Without changing a single character, write out every record below.
-----
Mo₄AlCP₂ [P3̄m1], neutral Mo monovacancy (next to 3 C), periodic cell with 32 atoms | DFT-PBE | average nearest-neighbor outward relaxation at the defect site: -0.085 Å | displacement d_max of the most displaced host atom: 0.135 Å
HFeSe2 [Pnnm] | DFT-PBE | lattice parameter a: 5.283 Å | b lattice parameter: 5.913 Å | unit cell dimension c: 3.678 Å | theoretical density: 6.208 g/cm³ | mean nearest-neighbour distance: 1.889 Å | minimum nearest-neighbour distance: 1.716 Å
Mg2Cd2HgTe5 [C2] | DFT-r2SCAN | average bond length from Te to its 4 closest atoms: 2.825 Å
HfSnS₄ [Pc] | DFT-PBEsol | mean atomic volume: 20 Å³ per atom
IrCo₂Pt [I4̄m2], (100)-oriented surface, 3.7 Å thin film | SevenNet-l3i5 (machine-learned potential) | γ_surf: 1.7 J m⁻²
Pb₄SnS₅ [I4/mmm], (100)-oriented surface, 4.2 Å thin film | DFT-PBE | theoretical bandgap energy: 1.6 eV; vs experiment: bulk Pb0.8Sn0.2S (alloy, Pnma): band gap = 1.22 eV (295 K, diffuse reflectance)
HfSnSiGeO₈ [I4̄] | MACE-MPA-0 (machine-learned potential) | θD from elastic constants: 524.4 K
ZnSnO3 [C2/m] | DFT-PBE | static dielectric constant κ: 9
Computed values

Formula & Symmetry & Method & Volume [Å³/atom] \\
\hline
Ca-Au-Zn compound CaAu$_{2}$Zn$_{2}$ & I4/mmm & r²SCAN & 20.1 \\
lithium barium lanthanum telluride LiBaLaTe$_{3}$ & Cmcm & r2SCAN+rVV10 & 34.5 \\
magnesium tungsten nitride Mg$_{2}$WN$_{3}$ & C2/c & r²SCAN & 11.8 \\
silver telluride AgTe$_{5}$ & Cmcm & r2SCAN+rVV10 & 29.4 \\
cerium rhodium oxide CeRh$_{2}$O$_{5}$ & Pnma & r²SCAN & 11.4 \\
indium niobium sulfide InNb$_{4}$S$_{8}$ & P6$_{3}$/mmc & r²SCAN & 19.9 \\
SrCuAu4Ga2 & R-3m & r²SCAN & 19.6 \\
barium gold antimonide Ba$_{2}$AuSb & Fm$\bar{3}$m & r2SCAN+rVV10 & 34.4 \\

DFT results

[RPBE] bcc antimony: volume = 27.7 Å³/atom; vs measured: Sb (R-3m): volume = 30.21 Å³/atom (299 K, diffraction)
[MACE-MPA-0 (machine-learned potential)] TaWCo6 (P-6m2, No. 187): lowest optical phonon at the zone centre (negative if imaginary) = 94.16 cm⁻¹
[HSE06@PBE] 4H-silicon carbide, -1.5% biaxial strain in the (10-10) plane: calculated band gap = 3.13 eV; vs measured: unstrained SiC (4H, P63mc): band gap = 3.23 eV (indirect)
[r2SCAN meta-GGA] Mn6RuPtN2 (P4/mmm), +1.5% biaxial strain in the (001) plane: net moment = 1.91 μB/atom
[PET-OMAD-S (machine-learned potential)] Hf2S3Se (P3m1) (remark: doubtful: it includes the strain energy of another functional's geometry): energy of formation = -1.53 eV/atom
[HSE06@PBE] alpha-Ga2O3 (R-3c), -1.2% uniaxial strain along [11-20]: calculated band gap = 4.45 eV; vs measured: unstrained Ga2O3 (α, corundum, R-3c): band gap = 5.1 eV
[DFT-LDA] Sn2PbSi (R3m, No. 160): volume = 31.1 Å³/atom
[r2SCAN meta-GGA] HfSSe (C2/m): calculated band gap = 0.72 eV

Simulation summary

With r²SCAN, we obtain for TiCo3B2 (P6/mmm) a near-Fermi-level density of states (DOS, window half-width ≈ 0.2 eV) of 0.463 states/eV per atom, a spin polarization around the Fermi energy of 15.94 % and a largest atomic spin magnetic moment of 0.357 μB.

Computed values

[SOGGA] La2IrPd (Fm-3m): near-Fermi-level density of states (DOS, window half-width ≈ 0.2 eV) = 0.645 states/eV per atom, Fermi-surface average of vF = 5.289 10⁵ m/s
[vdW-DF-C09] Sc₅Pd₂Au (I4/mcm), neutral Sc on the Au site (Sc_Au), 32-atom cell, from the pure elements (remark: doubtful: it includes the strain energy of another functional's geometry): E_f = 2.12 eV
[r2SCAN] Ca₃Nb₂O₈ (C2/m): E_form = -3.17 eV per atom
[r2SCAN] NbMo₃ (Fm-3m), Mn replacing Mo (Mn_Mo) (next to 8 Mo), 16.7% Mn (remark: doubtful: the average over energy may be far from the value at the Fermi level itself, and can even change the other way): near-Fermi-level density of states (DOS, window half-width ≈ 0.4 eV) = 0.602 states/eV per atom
-----
(EXERCISE RESULT)
Mo₄AlCP₂ [P3̄m1], neutral Mo monovacancy (next to 3 C), periodic cell with 32 atoms | DFT-PBE | average nearest-neighbor outward relaxation at the defect site: -0.085 Å | displacement d_max of the most displaced host atom: 0.135 Å
HFeSe2 [Pnnm] | DFT-PBE | lattice parameter a: 5.283 Å | b lattice parameter: 5.913 Å | unit cell dimension c: 3.678 Å | theoretical density: 6.208 g/cm³ | mean nearest-neighbour distance: 1.889 Å | minimum nearest-neighbour distance: 1.716 Å
Mg2Cd2HgTe5 [C2] | DFT-r2SCAN | average bond length from Te to its 4 closest atoms: 2.825 Å
HfSnS₄ [Pc] | DFT-PBEsol | mean atomic volume: 20 Å³ per atom
IrCo₂Pt [I4̄m2], (100)-oriented surface, 3.7 Å thin film | SevenNet-l3i5 (machine-learned potential) | γ_surf: 1.7 J m⁻²
Pb₄SnS₅ [I4/mmm], (100)-oriented surface, 4.2 Å thin film | DFT-PBE | theoretical bandgap energy: 1.6 eV; vs experiment: bulk Pb0.8Sn0.2S (alloy, Pnma): band gap = 1.22 eV (295 K, diffuse reflectance)
HfSnSiGeO₈ [I4̄] | MACE-MPA-0 (machine-learned potential) | θD from elastic constants: 524.4 K
ZnSnO3 [C2/m] | DFT-PBE | static dielectric constant κ: 9
Computed values

Formula & Symmetry & Method & Volume [Å³/atom] \\
\hline
Ca-Au-Zn compound CaAu$_{2}$Zn$_{2}$ & I4/mmm & r²SCAN & 20.1 \\
lithium barium lanthanum telluride LiBaLaTe$_{3}$ & Cmcm & r2SCAN+rVV10 & 34.5 \\
magnesium tungsten nitride Mg$_{2}$WN$_{3}$ & C2/c & r²SCAN & 11.8 \\
silver telluride AgTe$_{5}$ & Cmcm & r2SCAN+rVV10 & 29.4 \\
cerium rhodium oxide CeRh$_{2}$O$_{5}$ & Pnma & r²SCAN & 11.4 \\
indium niobium sulfide InNb$_{4}$S$_{8}$ & P6$_{3}$/mmc & r²SCAN & 19.9 \\
SrCuAu4Ga2 & R-3m & r²SCAN & 19.6 \\
barium gold antimonide Ba$_{2}$AuSb & Fm$\bar{3}$m & r2SCAN+rVV10 & 34.4 \\

DFT results

[RPBE] bcc antimony: volume = 27.7 Å³/atom; vs measured: Sb (R-3m): volume = 30.21 Å³/atom (299 K, diffraction)
[MACE-MPA-0 (machine-learned potential)] TaWCo6 (P-6m2, No. 187): lowest optical phonon at the zone centre (negative if imaginary) = 94.16 cm⁻¹
[HSE06@PBE] 4H-silicon carbide, -1.5% biaxial strain in the (10-10) plane: calculated band gap = 3.13 eV; vs measured: unstrained SiC (4H, P63mc): band gap = 3.23 eV (indirect)
[r2SCAN meta-GGA] Mn6RuPtN2 (P4/mmm), +1.5% biaxial strain in the (001) plane: net moment = 1.91 μB/atom
[PET-OMAD-S (machine-learned potential)] Hf2S3Se (P3m1) (remark: doubtful: it includes the strain energy of another functional's geometry): energy of formation = -1.53 eV/atom
[HSE06@PBE] alpha-Ga2O3 (R-3c), -1.2% uniaxial strain along [11-20]: calculated band gap = 4.45 eV; vs measured: unstrained Ga2O3 (α, corundum, R-3c): band gap = 5.1 eV
[DFT-LDA] Sn2PbSi (R3m, No. 160): volume = 31.1 Å³/atom
[r2SCAN meta-GGA] HfSSe (C2/m): calculated band gap = 0.72 eV

Simulation summary

With r²SCAN, we obtain for TiCo3B2 (P6/mmm) a near-Fermi-level density of states (DOS, window half-width ≈ 0.2 eV) of 0.463 states/eV per atom, a spin polarization around the Fermi energy of 15.94 % and a largest atomic spin magnetic moment of 0.357 μB.

Computed values

[SOGGA] La2IrPd (Fm-3m): near-Fermi-level density of states (DOS, window half-width ≈ 0.2 eV) = 0.645 states/eV per atom, Fermi-surface average of vF = 5.289 10⁵ m/s
[vdW-DF-C09] Sc₅Pd₂Au (I4/mcm), neutral Sc on the Au site (Sc_Au), 32-atom cell, from the pure elements (remark: doubtful: it includes the strain energy of another functional's geometry): E_f = 2.12 eV
[r2SCAN] Ca₃Nb₂O₈ (C2/m): E_form = -3.17 eV per atom
[r2SCAN] NbMo₃ (Fm-3m), Mn replacing Mo (Mn_Mo) (next to 8 Mo), 16.7% Mn (remark: doubtful: the average over energy may be far from the value at the Fermi level itself, and can even change the other way): near-Fermi-level density of states (DOS, window half-width ≈ 0.4 eV) = 0.602 states/eV per atom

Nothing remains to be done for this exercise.